East Meets Us


East Meets Us

March 4, 2013

There’s been a lot of concern about the recent slowdown in China’s economy. That concern is understandable, since a downturn in the world’s second largest economy could trigger problems for Europe, maybe even another global recession. But there’s one aspect of Chinese prosperity that the usual metrics don’t capture: Chinese intellectual property. 

China is poised to become the world’s next IP superpower. It has all the necessary ingredients: an extensive system of research universities, lots of inventors, a decent business environment and a government that supports innovation. China produces about 26,000 PhD’s in science and engineering each year—more than the U.S. does—and patent filings there already exceed those in the USPTO. Although those applications tend to be of lower quality and weaker invention type than USPTO filings, 79% of them are domestically sourced.

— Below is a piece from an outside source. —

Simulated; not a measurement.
{"material": "amorphous Zr₅₉Hf₄₁ oxide", "nominal_atomic_percent": {"Hf": 13.67, "O": 66.67, "Zr": 19.67}, "how_its_cells_were_made": "The learned potential PET-MAD-S 1.6 cooled 6 melts of about 102 atoms (starting temperature 4100 to 4400 K) at 90 to 290 K/ps, with its pressure corrected to DFT's, to 45% of their starting temperature, and then to 300 K in a few ps. VASP, in r²SCAN+rVV10 without spin, then relaxed each glass's atoms and volume at 0 K. Springs kept the hot anions from pairing. So fast a quench leaves more disorder than a real glass has, and the composition may really crystallise or unmix.", "cell": "Number 6 of 6. One cell's values scatter about the glass's.", "atoms_in_the_cell": {"Hf": 13, "O": 66, "Zr": 20}, "structure": {"method": "A learned potential's quench, last relaxed in r²SCAN+rVV10 by our DFT code.", "cubic_cell_side_angstrom": 10.567, "positions_angstrom": {"Hf": [[4.04, 3.43, 6.21], [0.18, 8.83, 8.37], [4.16, 5.06, 3.37], [9.27, 7.27, 0.97], [9.01, 5.77, 7.11], [10.47, 0.82, 3.78], [7.89, 3.06, 5.22], [7.97, 3.28, 9.07], [7.31, 8.49, 9.31], [4.84, 0.14, 0.98], [6.24, 5.67, 0.89], [2.32, 5.69, 0.22], [10.03, 4.27, 1.88]], "O": [[5.61, 9.39, 10.17], [1.3, 0.17, 7.47], [2.68, 4.47, 1.99], [9.52, 9.83, 7.1], [1.57, 8.48, 5.38], [9.64, 4.45, 5.7], [0.05, 7.06, 7.3], [4.72, 5.17, 5.29], [3.41, 6.88, 3.3], [3.44, 2.46, 8.01], [2.59, 3.86, 9.96], [5.92, 6.43, 2.79], [5.93, 2.6, 5.81], [0.52, 2.98, 3.42], [8.51, 9.45, 0.54], [6.51, 3.84, 10.54], [8.87, 3.09, 0.54], [8.28, 7.91, 2.69], [4.12, 1.41, 2.64], [9.45, 1.64, 5.24], [0.86, 2.0, 9.16], [3.03, 3.45, 4.3], [10.0, 5.92, 3.2], [5.65, 4.02, 2.36], [2.14, 8.47, 8.07], [0.4, 8.22, 2.08], [0.64, 10.03, 10.08], [0.83, 2.73, 6.68], [9.41, 9.7, 4.09], [5.68, 7.26, 8.8], [6.7, 1.01, 1.09], [6.96, 9.88, 7.85], [1.29, 0.59, 1.9], [7.04, 1.78, 3.66], [1.86, 5.9, 8.79], [6.43, 7.73, 5.03], [7.43, 5.06, 8.22], [3.97, 1.79, 0.02], [7.24, 7.25, 0.31], [5.99, 9.85, 2.8], [6.14, 2.2, 8.72], [9.87, 4.36, 8.5], [2.33, 4.63, 6.66], [9.05, 7.25, 5.21], [4.26, 9.59, 4.83], [9.23, 1.09, 2.14], [4.85, 4.57, 7.79], [0.28, 5.75, 0.71], [1.68, 0.61, 4.59], [8.27, 5.45, 1.5], [8.23, 2.52, 7.16], [3.68, 9.31, 2.09], [7.32, 5.18, 5.59], [4.05, 10.28, 7.84], [7.72, 7.47, 7.39], [8.4, 3.87, 3.34], [3.21, 10.06, 10.28], [4.43, 5.45, 0.08], [9.42, 7.8, 9.53], [0.77, 2.9, 1.0], [1.27, 6.05, 4.96], [9.03, 1.36, 9.19], [4.05, 7.33, 6.97], [6.69, 0.03, 5.54], [2.76, 7.64, 0.06], [3.99, 1.29, 5.83]], "Zr": [[7.97, 9.99, 2.31], [0.16, 7.63, 4.11], [7.9, 6.14, 3.79], [10.25, 1.3, 0.28], [1.3, 3.92, 8.38], [0.93, 4.06, 5.12], [5.78, 0.84, 7.31], [1.91, 9.25, 1.16], [7.2, 2.77, 1.87], [2.58, 0.9, 9.0], [2.63, 10.12, 5.97], [4.02, 8.41, 9.01], [5.27, 0.88, 4.26], [2.1, 6.76, 6.79], [5.84, 6.18, 6.94], [7.86, 8.99, 5.98], [10.0, 1.35, 7.34], [2.35, 2.47, 2.36], [4.87, 8.2, 3.56], [4.61, 3.53, 9.57]]}}, "density": {"method": "The volume that VASP's r²SCAN+rVV10 gave after the learned potential's quench.", "known_error": "It was 4% from the measured density (root mean square) in 45 oxide glasses and dense films.", "g_per_cm3": 7.32}, "thermal_conductivity": {"method": "Calculated by the harmonic theory of Allen and Feldman, in r²SCAN+rVV10 without spin, by our plane-wave PAW DFT code. That relaxed the cell's atoms again at its volume, to 0.003 eV/Å, and found its force constants by perturbation theory, at 500 eV and Γ. They were interpolated to 4×4×4 wavevectors, with the long-ranged forces of the Born charges. A mode's diffusivity sums its couplings to the others by the heat flux, and we gave that sum's delta function a Gaussian's standard deviation of 1.1 meV, which is four spacings of the lower half of the modes. The modes have Bose–Einstein statistics, and the structure is frozen at every temperature. Anharmonicity, the long free paths of sound waves, any electrons' heat and a film's interfaces are left out.", "known_error": "It usually reads low, and it failed its check on films. For about 55 bulk oxide glasses at room temperature, it gave a median 0.8 of the measured value, and 0.65 to 1.1 for eight in ten. About a quarter of those were measured as diffusivities, which we multiplied by our own heat capacities. For 19 oxide and nitride films the median was 0.8 too, but that range was 0.5 to 1.6, and it predicted the changes between one laboratory's films no better than assuming none. In–Zn and In–Ga–Zn oxides read 0.45 to 0.75, and no oxide of Hf or Zr could be checked. Other temperatures are nearly unchecked, and the cold values can be much lower still, as Si₃N₄'s was at 100 K.", "at_300_k_w_per_m_k": 1.01, "along_x_y_and_z_at_300_k_w_per_m_k": [1.02, 1.04, 0.973], "by_temperature_w_per_m_k": {"100 K": 0.475, "150 K": 0.681, "200 K": 0.83, "250 K": 0.936, "300 K": 1.01, "400 K": 1.1, "500 K": 1.15, "600 K": 1.19}}, "dielectric_response": {"method": "Perturbation theory in r²SCAN+rVV10 by our DFT code, on a shifted 2×2×2 mesh, with the ions' part from the harmonic modes at Γ. One soft mode can dominate that part in a cell.", "known_error": "These weren't themselves checked against measurements. In 356 oxide cells both constants were a median 2% above those of a method in VASP, whose static constant erred by about 25% against measured oxides. That one was 1.6 to 1.8 times too high for five of nine films with much La or Zr, and only 0.4 to 0.6 of the four highest measured constants, those of Nb₂O₅, SrTa₂O₆, LaLuO₃ and a bismuth borate.", "electronic_dielectric_constant": 4.78, "static_dielectric_constant": 21.9, "mean_born_charges_e": {"Hf": 5.12, "O": -2.58, "Zr": 5.18}}, "notes_on_the_results": {"remarks": ["1 of the 6 melts showed Bragg peaks at first, and ended amorphous only when cooled again, faster."]}, "run_times": ["r²SCAN+rVV10 relaxation, perturbation theory with a field and Allen–Feldman sums in our DFT code (99 atoms): 641 s on 16 vCPUs (AMD EPYC)."]}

China also ranks second in the world in gross domestic expenditures on R&D. Government institutions such as the Chinese Academy of Sciences, the Ministry of Science and Technology, the State Intellectual Property Office and the Ministry of Justice are all aligned with the goal of putting China on the IP map. And China is at the center of a vital IP ecosystem that stretches from Singapore to Seoul, from Tokyo to Taipei.

Just as important, China’s consumer demand is growing by leaps and bounds. China already leads the global market in sales of mobile phones, TVs, and cars, and is on track to become the world’s biggest consumer of luxury goods by 2015. This is one of many trends pointing to a rising Chinese middle class that’s currently estimated at more than 300 million—about the size of the entire U.S. population. When you have that large of a consumer base in your own country, you can really plug into the kinds of inventions people want and need—and will buy. The demand creates an innovation culture that keeps inventors motivated, because they know there’s a good chance they’ll get to deploy their inventions in products.

Remember, too, that market power is a necessary component of superpower. The US has enjoyed it for so many years now, we take it for granted. But consider the position of countries such as Japan, where private consumption is about one-third that of the U.S., and South Korea, where private consumption is a small fraction of Japan’s. Lacking a large domestic market, these countries are forced to rely primarily on exports for economic growth—making them dependent on US currency rates, debt and demand, as well as US IP and trade regulation. Their economic prosperity is not in their own hands.

So what does all this have to do with IV?

It’s clear that, even with the slowdown, China will continue to gestate new ideas and new tech companies at a prodigious rate. It’s only a matter of time before Chinese companies look beyond their national borders to the global market. And when they do, they’re going to need IP parity: a position in intellectual property that will give them both offensive and defensive strength in foreign markets. They’ll need not only to license but to acquire IP. And they’ll want to find a partner to help them develop and execute a global IP strategy.

Companies like IV, with large inventories of IP assets and the capability to both generate and acquire more, are perfectly positioned to capitalize on the emergence of China in the global IP market. In turn, we can provide efficiencies to help accelerate their entry into new markets.

The US is still likely to be the largest inventive force on Earth. It just won’t be (almost) the only one. As homegrown innovation cultures take root, more countries will want to become IP players on the global scene. They’ll all need a trusted partner to coach them in understanding, developing, acquiring and marketing intellectual property. Their success will be a rising tide that lifts all ships.